Likeliness to Use Formal Information Sources Among Caregivers of Older Korean Immigrants
Method: The cross-sectional study was conducted from 146 caregivers of frail older KI. The sample was recruited through collaboration of local offices on aging, Korean social service organizations, and faith-based organizations. The survey was conducted via telephone by trained bilingual interviewers. The dependent variable was the type of information source that KI caregivers would look for: (1) formal source (health care professionals and community based organizations) and (2) other sources (family, friends, and others). Independent variables included: caregivers' characteristics (gender, education, relationship to care-recipient, and acculturative background as measured by an index measure of English proficiency, age at immigration, and country of highest educational attainment), caregiver burden, perceived helpfulness of home and community-based services, caregiver self-efficacy (care management efficacy and service use efficacy). Guided by a modified comprehensive model of information seeking framework, we conducted a binomial logistic regression and tested the hypothesis that the aforementioned independent variables were predictive of the type of information.
Results: The majority of KI caregivers indicated that they would look for formal sources of information to care for older adults (78.8%). The results of the logistic regression showed the overall model fit the data. Pseduo-R2 (Nagelkerke) indicated that the model explained 23% of the group membership. The Hosmer and Lemeshow test also indicated a good fit between the observed data and the predictive model (X2(8)=9.36; p=.31). Analysis of parameter showed that most of the caregivers' characteristics were predictors of their likeliness to use formal sources of information: gender (OR=4.85, 95% CI [1.03, 23.01]), education (OR=3.38, 95% CI [1.16, 9.86]), and acculturative background (OR=.38, 95% CI [.20, .73]). Other significant factors affecting caregivers' likeliness to use formal sources of information were service use efficacy (OR=1.13, 95% CI [1.04, 1.22]). Relationship to care recipient, caregiver burden, perceived helpfulness of services, and care management efficacy were not significant predictors.

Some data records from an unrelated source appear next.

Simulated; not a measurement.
{"formula": "Ba3Gd4O9", "space_group": "R32", "property": "shifts of the vibrations at Γ with pressure", "method": {"name": "harmonic modes at Γ, from force constants by displacements in r²SCAN, in cells with 2% less and more volume, with the shape and atoms relaxed, in the same magnetic order", "program": "The DFT code, with our own scripts for the modes and their slopes", "known_error": "We haven't tested a magnet's slopes against measurement, but in 14 insulators without moments, half of 62 measured slopes, all under 10 cm⁻¹ per GPa, were met within 0.4."}, "notes": ["A Grüneisen parameter is −d ln ν/d ln V, and a slope is that times the frequency over the bulk modulus, both at zero pressure and 0 K.", "A line whose frequency is imaginary or zero is given no shift.", "In our tests, two codes' Grüneisen parameters differed by up to 0.15 for lines above 170 cm⁻¹, and mostly by up to 0.4 for those from 90 to 150, and none under 90 was compared. For a line near 90 cm⁻¹ that pressure softens fast, they were −5.9 and −4.4.", "Polar modes are taken at their transverse frequencies.", "A negative frequency is an imaginary one.", "Wavevectors q are in the reciprocal axes of the conventional cell.", "The remaining notes are on the crystal's structure and ground state.", "The gap in r²SCAN is typically 20 to 30% too narrow, by our tests.", "r²SCAN can choose the wrong magnetic order, or give one to a crystal that really has none."], "caution": "Some of these results are doubtful; see the notes after them.", "values": {"highest_mode_slope_cm-1_per_GPa": 7.8, "highest_mode_gruneisen_parameter": 1.29, "least_gruneisen_parameter_of_modes_from_50_cm-1": 0.3, "modes": [{"frequency_cm-1": -14, "symmetry": "A2", "allowed_in": "infrared", "gruneisen_parameter": null, "slope_cm-1_per_GPa": null, "kinetic_energy_and_motion": "Ba 84%"}, {"frequency_cm-1": 72, "symmetry": "E", "allowed_in": "Raman and infrared", "gruneisen_parameter": 1.5, "slope_cm-1_per_GPa": 1.0, "kinetic_energy_and_motion": "Ba 42%, Gd 31%, O 26%"}, {"frequency_cm-1": 77, "symmetry": "E", "allowed_in": "Raman and infrared", "gruneisen_parameter": 2.4, "slope_cm-1_per_GPa": 1.7, "kinetic_energy_and_motion": "Ba 72%, Gd 25%"}, {"frequency_cm-1": 97, "symmetry": "A1", "allowed_in": "Raman", "gruneisen_parameter": 1.9, "slope_cm-1_per_GPa": 1.7, "kinetic_energy_and_motion": "Ba 74%, Gd 25%"}, {"frequency_cm-1": 107, "symmetry": "E", "allowed_in": "Raman and infrared", "gruneisen_parameter": 3.1, "slope_cm-1_per_GPa": 3.1, "kinetic_energy_and_motion": "Ba 75%, Gd 16%"}, {"frequency_cm-1": 109, "symmetry": "A2", "allowed_in": "infrared", "gruneisen_parameter": 0.3, "slope_cm-1_per_GPa": 0.3, "kinetic_energy_and_motion": "Ba 74%, Gd 18%"}, {"frequency_cm-1": 125, "symmetry": "A1", "allowed_in": "Raman", "gruneisen_parameter": 1.6, "slope_cm-1_per_GPa": 1.9, "kinetic_energy_and_motion": "Gd 86%"}, {"frequency_cm-1": 131, "symmetry": "E", "allowed_in": "Raman and infrared", "gruneisen_parameter": 2.1, "slope_cm-1_per_GPa": 2.6, "kinetic_energy_and_motion": "Gd 67%, Ba 24%"}, {"frequency_cm-1": 138, "symmetry": "E", "allowed_in": "Raman and infrared", "gruneisen_parameter": 2.5, "slope_cm-1_per_GPa": 3.2, "kinetic_energy_and_motion": "Gd 49%, Ba 28%, O 23%"}, {"frequency_cm-1": 153, "symmetry": "E", "allowed_in": "Raman and infrared", "gruneisen_parameter": 2.2, "slope_cm-1_per_GPa": 3.1, "kinetic_energy_and_motion": "O 74%, Ba 17%"}, {"frequency_cm-1": 155, "symmetry": "A2", "allowed_in": "infrared", "gruneisen_parameter": 2.8, "slope_cm-1_per_GPa": 4.0, "kinetic_energy_and_motion": "O 89%"}, {"frequency_cm-1": 180, "symmetry": "E", "allowed_in": "Raman and infrared", "gruneisen_parameter": 0.62, "slope_cm-1_per_GPa": 1.1, "kinetic_energy_and_motion": "Gd 67%, O 32%"}, {"frequency_cm-1": 184, "symmetry": "A2", "allowed_in": "infrared", "gruneisen_parameter": 1.33, "slope_cm-1_per_GPa": 2.3, "kinetic_energy_and_motion": "Gd 86%"}, {"frequency_cm-1": 186, "symmetry": "A1", "allowed_in": "Raman", "gruneisen_parameter": 0.83, "slope_cm-1_per_GPa": 1.4, "kinetic_energy_and_motion": "Gd 79%"}, {"frequency_cm-1": 189, "symmetry": "E", "allowed_in": "Raman and infrared", "gruneisen_parameter": 0.45, "slope_cm-1_per_GPa": 0.8, "kinetic_energy_and_motion": "O 55%, Gd 40%"}, {"frequency_cm-1": 208, "symmetry": "E", "allowed_in": "Raman and infrared", "gruneisen_parameter": 1.27, "slope_cm-1_per_GPa": 2.5, "kinetic_energy_and_motion": "O 77%, Gd 22%"}, {"frequency_cm-1": 215, "symmetry": "A1", "allowed_in": "Raman", "gruneisen_parameter": 1.93, "slope_cm-1_per_GPa": 3.9, "kinetic_energy_and_motion": "O 98%"}, {"frequency_cm-1": 220, "symmetry": "A2", "allowed_in": "infrared", "gruneisen_parameter": 1.53, "slope_cm-1_per_GPa": 3.2, "kinetic_energy_and_motion": "O 78%, Gd 21%; stretches Gd–O"}, {"frequency_cm-1": 255, "symmetry": "A1", "allowed_in": "Raman", "gruneisen_parameter": 1.78, "slope_cm-1_per_GPa": 4.3, "kinetic_energy_and_motion": "O 96%"}, {"frequency_cm-1": 266, "symmetry": "E", "allowed_in": "Raman and infrared", "gruneisen_parameter": 1.1, "slope_cm-1_per_GPa": 2.8, "kinetic_energy_and_motion": "O 89%"}, {"frequency_cm-1": 304, "symmetry": "E", "allowed_in": "Raman and infrared", "gruneisen_parameter": 0.94, "slope_cm-1_per_GPa": 2.7, "kinetic_energy_and_motion": "O 99%"}, {"frequency_cm-1": 313, "symmetry": "E", "allowed_in": "Raman and infrared", "gruneisen_parameter": 0.74, "slope_cm-1_per_GPa": 2.2, "kinetic_energy_and_motion": "O 98%"}, {"frequency_cm-1": 354, "symmetry": "A1", "allowed_in": "Raman", "gruneisen_parameter": 0.84, "slope_cm-1_per_GPa": 2.8, "kinetic_energy_and_motion": "O 98%; stretches Gd–O"}, {"frequency_cm-1": 371, "symmetry": "A2", "allowed_in": "infrared", "gruneisen_parameter": 0.54, "slope_cm-1_per_GPa": 1.9, "kinetic_energy_and_motion": "O 93%"}, {"frequency_cm-1": 403, "symmetry": "E", "allowed_in": "Raman and infrared", "gruneisen_parameter": 2.03, "slope_cm-1_per_GPa": 7.7, "kinetic_energy_and_motion": "O 97%; stretches Gd–O"}, {"frequency_cm-1": 448, "symmetry": "E", "allowed_in": "Raman and infrared", "gruneisen_parameter": 1.71, "slope_cm-1_per_GPa": 7.2, "kinetic_energy_and_motion": "O 98%; stretches Gd–O"}, {"frequency_cm-1": 458, "symmetry": "E", "allowed_in": "Raman and infrared", "gruneisen_parameter": 2.22, "slope_cm-1_per_GPa": 9.6, "kinetic_energy_and_motion": "O 99%; stretches Gd–O"}, {"frequency_cm-1": 513, "symmetry": "A2", "allowed_in": "infrared", "gruneisen_parameter": 1.45, "slope_cm-1_per_GPa": 7.0, "kinetic_energy_and_motion": "O 99%; stretches Gd–O"}, {"frequency_cm-1": 587, "symmetry": "A1", "allowed_in": "Raman", "gruneisen_parameter": 1.08, "slope_cm-1_per_GPa": 6.0, "kinetic_energy_and_motion": "O 98%; stretches Gd–O"}, {"frequency_cm-1": 644, "symmetry": "A2", "allowed_in": "infrared", "gruneisen_parameter": 1.29, "slope_cm-1_per_GPa": 7.8, "kinetic_energy_and_motion": "O 99%; stretches Gd–O"}], "bulk_modulus_GPa": 106, "percent_change_of_axes_for_1_percent_of_volume": {"a": 0.32, "c": 0.35}}, "structure": {"cell": {"a": 6.166, "c": 25.814}, "sites": [["Ba", "3a", 0, 0, 0], ["Ba", "6c", 0, 0, 0.4163], ["Gd", "6c", 0, 0, 0.1557], ["Gd", "6c", 0, 0, 0.2818], ["O", "9d", 0.4266, 0, 0], ["O", "18f", 0.0134, 0.5805, 0.4438]], "relaxed_in": "r²SCAN", "starting_structure": "a calculated one, made by putting other elements into a structure from the Materials Project or the Crystallography Open Database and relaxing it with the learned potential PET-OMat"}, "ground_state": {"method": "r²SCAN", "program": "dft", "energy_above_hull_meV_per_atom": 33, "magnetic_order": "antiferromagnetic", "kind_of_order_is_decided_in_this_method": false}, "notes_on_the_results": {"notes": ["The lowest frequency is too near zero to tell whether the crystal would distort, since for such a vibration a real one under 55 cm⁻¹ can't be told from an imaginary one.", "Its harmonic spectrum, by frozen waves, has a mode of 24i cm⁻¹ at q = (0, 1/2, 1), so the crystal may distort at 0 K, and all of this is for the undistorted structure.", "The remaining notes are on the crystal's structure and ground state.", "The magnetic order is undecided, since the lowest states are too close to rank with confidence.", "The gap depends on the order: in r²SCAN and on the same k-points, another state, with a net moment of 14.0 μB per formula unit, has a gap that is 0.19 eV narrower."]}, "run_times": {"this_property": ["r²SCAN relaxation in a fixed cell, 5 runs (16 atoms, 196 k-points, spin-polarised): from 31 s (1 step) to 70 s (5 steps) on 16 vCPUs (AMD EPYC), summing to 4.7 min.", "r²SCAN finite-difference Γ-point phonons with their ground state, 3 runs (16 atoms, 32 k-points, spin-polarised): 7.0 to 8.0 min each on 16 vCPUs (Intel Xeon), summing to 23 min.", "Together these used 7.3 vCPU-hours."]}}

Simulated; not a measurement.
{"formula": "PrCd11", "space_group": "Pm-3m", "property": "relaxed structure and formation energy", "method": {"name": "r²SCAN", "program": "our DFT code", "known_error": "On compounds of trivalent lanthanides with 4f in the core in our tests, it missed measured volumes by 1.5% and five formation enthalpies by 0.1 eV per atom on average. Its competing phases and elements may have used any of our builds. Put on one zero, their energies agreed within 0.13 meV per atom in nine of ten, but about one magnetic run in fifty ended in another state."}, "notes": ["A learned potential took the relaxation's first steps, and DFT finished it. No distortion of lower symmetry was looked for, except any that an order of spins or orbitals brings, so the crystal may be unstable against one.", "The hull is built from a list of measured and predicted phases of these elements, in the same method. Most of those were relaxed by a learned potential and then loosely by DFT, which in a few left the potential's cell as it was.", "The states at the Fermi level are averaged over about 0.1 eV.", "A label such as Cd1 counts that element's sites, in the structure's order.", "The formation energy is relative to double hcp Pr and hcp Cd.", "Pr is calculated as trivalent, with its 4f electrons held in the core, so their moment and levels are left out. Its PAW file is pslibrary's, regenerated with an added f projector that was set by agreement with VASP.", "Holding 4f in the core leaves false steps in formation energy from one lanthanide to the next. The energy above the hull mostly cancels these steps. A frozen 4f shell overstates the lanthanides' contraction."], "structure": {"cell": {"a": 9.338}, "sites": [["Pr", "3c", 0, 0.5, 0.5], ["Cd", "1a", 0, 0, 0], ["Cd", "8g", 0.3429, 0.3429, 0.3429], ["Cd", "12i", 0, 0.2337, 0.2337], ["Cd", "12j", 0.5, 0.1548, 0.1548]], "relaxed_in": "r²SCAN", "before_relaxation": {"source": "a calculated one from the Materials Project", "space_group": "Pm-3m", "cell": {"a": 9.352}, "sites": [["Pr", "3c", 0, 0.5, 0.5], ["Cd", "1a", 0, 0, 0], ["Cd", "8g", 0.3424, 0.3424, 0.3424], ["Cd", "12i", 0, 0.2336, 0.2336], ["Cd", "12j", 0.5, 0.1546, 0.1546]]}}, "values": {"formation_energy_eV_per_atom": -0.192, "energy_above_hull_meV_per_atom": 0, "band_gap_eV": 0.0, "states_at_fermi_level_per_eV_per_atom": 0.28, "unenhanced_sommerfeld_coefficient_mJ_per_K2_per_mol_of_atoms": 0.65, "density_g_per_cm3": 8.43, "volume_Å3_per_atom": 22.62, "magnetic_order_without_4f_moments": "none", "dimensions_of_bonding": 3, "is_polar": false, "nearest_neighbours_Å": {"Cd–Cd": 2.88, "Pr–Cd": 3.52}, "neighbours": {"Pr": "20 Cd (4 at 3.52, 8 at 3.53 and 8 at 3.82 Å)", "Cd1": "12 Cd at 3.09 Å [cuboctahedron]", "Cd2": "9 Cd (3 at 2.88, 3 at 2.93 and 3 at 3.51 Å) and 3 Pr at 3.82 Å", "Cd3": "11 Cd (4 at 2.97, 5 at 3.09 and 2 at 3.51 Å) and 1 Pr at 3.52 Å", "Cd4": "8 Cd (2 at 2.88, 2 at 2.89 and 4 at 2.97 Å) and 2 Pr at 3.53 Å"}, "lowest_mixture_of_other_formulas": [{"formula": "PrCd12", "space_group": "I4/mmm", "share_of_atoms": 0.774, "formation_energy_eV_per_atom": -0.154, "structure_is_from": "Alexandria"}, {"formula": "Pr2Cd17", "space_group": "P6_3/mmc", "share_of_atoms": 0.226, "formation_energy_eV_per_atom": -0.207, "structure_is_by_analogy": true}], "energy_above_that_mixture_meV_per_atom": -26}, "notes_on_the_results": {"notes": ["Learned potentials relaxed some other structures of this formula and put them higher, and DFT didn't calculate them, so one may still be lower. The nearest is in space group I4_1/amd, and is estimated to lie about 35 meV per atom higher.", "The relaxed crystal is itself among the listed phases, one from the Materials Project, and the Materials Project or the COD lists a sample in its space group.", "No lower state came from starting with parallel spins."]}, "run_times": {"relaxation_and_ground_state": ["The learned potential PET-OMat, first guess at the structure, which DFT may not use (36 atoms): 7 s on 4 vCPUs (AMD EPYC).", "Our DFT code, r²SCAN single point, 4 runs (36 atoms): from 15 s (3×3×3 k-mesh, spin-polarised) to 30 s (54 k-points, spin-polarised, light settings) on 16 vCPUs (Intel Xeon), summing to 93 s.", "Our DFT code, r²SCAN single point (36 atoms, 54 k-points, light settings): 29 s on 4 vCPUs (Intel Xeon).", "Our DFT code, r²SCAN relaxation (36 atoms, 54 k-points, 5 steps): 80 s on 16 vCPUs (Intel Xeon).", "Our DFT code, r²SCAN single point with band energies (36 atoms, 54 k-points, bands at 19 k-points): 30 s on 16 vCPUs (Intel Xeon).", "Together these used 57 vCPU-minutes."]}}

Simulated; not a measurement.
{"material": "amorphous Be₀.₆Ge₀.₄O₁.₂N₀.₁₃ on InAs", "family": "amorphous insulators on silicon, germanium and other cubic channels", "design": {"channel": "InAs", "host": "Be", "guest": "Ge", "share": 0.4, "nitrogen": 0.1}, "what": "one periodic stack of amorphous Be₀.₆Ge₀.₄O₁.₂N₀.₁₃ and InAs(001), with two interfaces", "formula": "Be51In48As40Ge34N12O113", "method": "A stack is periodic, with two abrupt interfaces on InAs(001), and has no native oxide, interlayer, hydrogen or fixed charge. Both of the channel's faces end in In. The insulator has just enough extra anions to take the electrons of the faces' cut bonds. The insulator was melted and quenched between the faces by the learned potential PET-MAD, with every mass set to 25 u, under restraints that keep the channel whole, its back bonds free of anions, the anions apart and the film unpolarised. Then r²SCAN relaxed it for up to about eight steps at one k-point, with the channel's inner planes held, and lined up the two sides by the potentials at their atoms. The insulator's edges are medians over 6 cells of the glass alone, which PET-MAD quenched and r²SCAN relaxed. They are from PBE0 with 1/ε∞ of exact exchange, in one snapshot of PET-MAD's zero-point and 300 K vibrations. The channel's edges are HSE06's at r²SCAN's lattice, with the valence edge raised as spin–orbit coupling raises r²SCAN's. The code is our DFT code, but for the channel's lattice and spin–orbit shift and the glass's ε∞, which are VASP's.", "check_against_measurements": {"summary": "This method failed its check, against internal photoemission from one group on 12 channels and photoemission from seven groups on silicon. Between channels, a change in the insulator's conduction edge over the channel's valence edge was 0.68 eV off (root mean square), where 0.5 was allowed and predicting no change gives 0.70. A change of insulator was 0.69 eV off for electrons, against 0.64, and 0.87 for holes, against 0.92. Without silica, both were about twice as far off as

Conclusions and Implications: Our study found that female caregivers, those without college degrees and those with a higher acculturative background score were less likely to use formal sources of information to care for their older adults. The results indicate that caregiver outreach programs in the KI community should target caregivers with these characteristics, promoting better understanding of the usefulness of formal information. Our results also suggest that programs should also address improving caregivers’ self-efficacy in accessing and utilizing existing services available to them.